This U.K. film features Emily Mortimer as a woman who settles in the Scottish port town of Glasgow with her mother and her young son Frankie, who is deaf.   They’ve been picking up and moving every few years, clearly running from something in her past.   The family’s life revolves around the missing father: the mother has spun a tale to Frankie that his father is a sailor on a merchant boat traveling the world.   Frankie charts his father’s progress on the map on his bedroom wall and writes letters to his father that arrive at a P.O. box where his mom picks them up and writes back in the guise of the father.   Nearly the only time we hear Frankie’s voice is when we hear him reading the letters in his head.   One day the very boat that Frankie’s dad is meant to be aboard pulls into the harbor, and so his mother hires a mysterious stranger to impersonate Frankie’s dad.

Unfortunately the film treads perilously close to mainstream territory.   I really rather resent the mainstream film tactic, employed here, of the use of music to cue us as to how we’re meant to feel.   Look at a Mike Leigh film: the performances speak for themselves and achieve maximum emotional impact without a score beating you about the head.   Further, the mysterious stranger comes close to being the sort of rugged, brooding yet good man that might have wandered in from an intolerable mainstream romantic picture.    

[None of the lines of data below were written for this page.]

Values estimated by a neural network

We ran ML-r2SCAN+rVV10 with HSE06 band edges on W (111)/1L-BiOI (remark: this method failed a lab check) and found that its electron barrier is -0.68 eV.

When Li5Al3In2Ni10Se20 in P-1 is calculated with ML-HSE06, the predicted band gap is 1.39 eV.

When Ru3Zn in Pbcm, no. 57 is calculated with ML-r2SCAN, quasi-harmonic to first order, the mean linear thermal expansion at 300 K by r2SCAN is 8.8 10⁻⁶/K.

When KV3Hf2O9 in P4/m is calculated with ML-r2SCAN+U, the predicted band gap is 0.80 eV.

Q: What does ML-r²SCAN+rVV10 give for Ca6 S1 Si1 Sn2 in Fm-3m, #225?
A: The G-modulus is 28.5 GPa.

Task: estimate the ML-r²SCAN+D4 result for mercury(II) iodide nitrate in Pnma, #62.
Answer: G-modulus 5.9 GPa

Q: What does ML-r2SCAN give for CsBaBi in Pnma?
A: The G-modulus is 7.0 GPa.

Task: estimate the ML-r2SCAN result for SiP4O12 in Cmmm.
Answer: G-modulus 61 GPa

Q: What does ML-r²SCAN+rVV10 give for VNb2S4 in P-3m1?
A: The G-modulus is 47.3 GPa.

Task: estimate the ML-r2SCAN result for Cu1 Hf1 Mg1 Pd1 in F-43m, #216.
Answer: G-modulus 45.1 GPa

Task: estimate the ML-r²SCAN+U result for Ni1 O12 V4 in C2/c, #15.
Answer: G-modulus 24.9 GPa

Task: estimate the ML-r2SCAN result for CsLiC12 in P6/mmm.
Answer: G-modulus 81 GPa

Q: What does ML-r2SCAN give for Ir1 Ni3 in Pmmn, #59?
A: The G-modulus is 93 GPa.

Task: estimate the ML-r²SCAN+rVV10 result for Bi2CuSbS5 in Cmc21.
Answer: G-modulus 19.3 GPa

Q: What does ML-r2SCAN give for SmCo2Si2 in C2/c?
A: The G-modulus is 78 GPa.

Task: estimate the ML-r2SCAN result for Ba3 Ge2 Li4 N6 in C2/m, #12.
Answer: G-modulus 43.7 GPa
# Approximate values from a learned model for materials that may not exist

[ML-r²SCAN] Fe8 La1 Ni2 [C2/m]: formation energy = 0.02 eV per atom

Q: What does ML-r²SCAN give for the (110) surface plane of HfK2S3 (No. 15)?
A: The ionization potential is 4.45 eV.

Q: What does ML-r2SCAN+rVV10 give for the (001) surface plane of SbBi3Te6 (No. 11)?
A: The ionization potential is 5.20 eV.

Task: estimate the ML-r2SCAN+D4 result for the (001) surface of WO3 (P21/m).
Answer: ionization potential 8.81 eV

Task: estimate the ML-r2SCAN+U+rVV10 result for the (0001) surface of TlTiNbO6 (P312).
Answer: ionization potential 7.66 eV

Q: What does ML-r2SCAN+rVV10 give for the (010) surface plane of In2AsN (No. 33)?
A: The ionization potential is 5.22 eV.

Task: estimate the ML-r²SCAN result for the (0001) surface plane of Mn4Sc2BaFr2O11 (No. 166).
Answer: ionization potential 2.19 eV

Task: estimate the ML-GGA-PBEsol result for the (11-1) surface plane of CdMgCaP2 (No. 11).
Answer: ionization potential 4.09 eV

Q: What does ML-r2SCAN+rVV10 give for the (10-10) surface plane of Sc3YC2S2 (No. 156)?
A: The ionization potential is 4.37 eV.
Properties predicted by machine learning for possibly hypothetical materials

ML-r2SCAN+U run on NaBa4U3O12 (Im-3m, #229) finished: FM stabilisation energy against the most favourable competing order = -3 meV per magnetic atom
ML-r²SCAN run on Lu3Mn16Co2Si6Ge6 (R3m, #160) finished: FM stabilisation energy against the most favourable competing order = -42 meV per magnetic atom
ML-r2SCAN+rVV10 run on Y2Er4Fe6Si6C3 (C2/m) (remark: 4f moments left out) finished: FM stabilisation energy against the most favourable competing order = -52 meV per magnetic atom
ML-r²SCAN run on GaNiSn2 (Pmmm, #47) finished: FM stabilisation energy against the most favourable competing order = -1 meV per magnetic atom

# Approximate values from a learned model (not calculations)

We ran ML-r²SCAN+rVV10 on ordered LaSb0.8P0.2 in R-3m, rhombohedral and found that its elastic shear modulus is 35 GPa.

We ran ML-DFT-r2SCAN on CN2Nb2Sc in P-3m1, trigonal and found that its Drude plasma frequency is 5.7 eV.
Estimates, from a fitted model

# ML-estimated band gap [eV]; ML-estimated total thermal conductivity [W/(cm K)]; ML-estimated shear modulus [GPa]
TlTb$_{0.95}$Dy$_{0.05}$S$_2$ 2.0, 0.0110, 26
Pb$_{0.94}$Ba$_{0.06}$Se 0.31, 0.0128, 26
Al$_{1.88}$Eu$_{0.12}$O$_3$ 4.5, 0.094, 120
CsLaP$_2$S$_6$ 3.7, 0.0082, 12
CoSb$_{1.9}$S$_{0.1}$ 0.17, 0.0388, 66
Tm3Mo(BrO2)3 2.7, 0.0182, 31
Ti3Br4 1.2, 0.0133, 17
Fe$_2$AsSe$_{11}$Br$_3$ 1.3, 0.0114, 10
Sr$_3$Bi$_{1.06}$N$_{0.97}$O$_{0.0485}$S$_{0.0015}$ 0.9, 0.0148, 38
Sb0.25InAs0.75 0.20, 0.080, 27
Zn1.8Ni0.2Os2O7 [Fd-3m] 0.28, 0.0477, 69
KAg$_2$SbSe$_4$ 1.6, 0.00463, 10
Al$_{0.9}$Ga$_{0.1}$As$_{0.32}$Sb$_{0.68}$ 1.5, 0.100, 34
Ca$_2$MnP$_2$ 1.3, 0.0324, 36
BaMn$_5$S$_6$ 2.1, 0.0155, 24
Na$_2$Zn(SiS$_3$)$_2$ 3.7, 0.0139, 15
Sc$_{0.04}$Cu$_{0.15}$Bi$_{1.96}$Se$_3$ 0.63, 0.0062, 18
Na$_3$Nb$_2$PSe$_{11}$ 1.6, 0.0087, 11
Nd0.95B0.05Co3O6 1.1, 0.0413, 61
Al$_{0.77}$Ga$_{0.23}$As$_{0.9}$Sb$_{0.1}$ 1.9, 0.118, 41
CaHfSe3 1.5, 0.0131, 31
Hg$_3$AsS$_4$Cl$_{0.9}$F$_{0.1}$ 2.4, 0.00426, 15
Na2Cd0.95Hg0.05SnS4 2.5, 0.0199, 10
Ca$_2$BeGe$_2$S$_6$O 3.5, 0.0143, 23
AlSn$_{0.75}$Si$_{0.25}$Te$_3$ [P-31m] 0.9, 0.0062, 14
SrFeTe 1.1, 0.0227, 24
CuLa2Ge2S8 2.3, 0.0096, 26
Bi3.85Fe0.15BrCl3O4 2.6, 0.0097, 25
Be0.07Ba0.93S 3.6, 0.0215, 25
FeAgGeO4 2.2, 0.0258, 39
SnH$_5$CI$_{2.49}$Cl$_{0.51}$N$_2$ 1.8, 0.0107, 5.5
BaCu$_2$GeO$_4$ [Ama2] 2.5, 0.0161, 33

ML-DFT (r2SCAN) gives BiAuKBr (P-3m1, No. 164) a formation energy per atom of -0.79 eV per atom.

The ending is very nicely handled in such a way that the theme becomes the ethics and utility of illusions, both for those who foster them and for those who believe in them (sometimes knowingly).   It’s also about finally letting the illusions go.   I also like the way the film handles the issue of domestic violence: though it never depicts it or gives it centrality, it’s the engine that motivates the entire piece.  

- Mar 18, 2005  

In the end, charming but inessential viewing.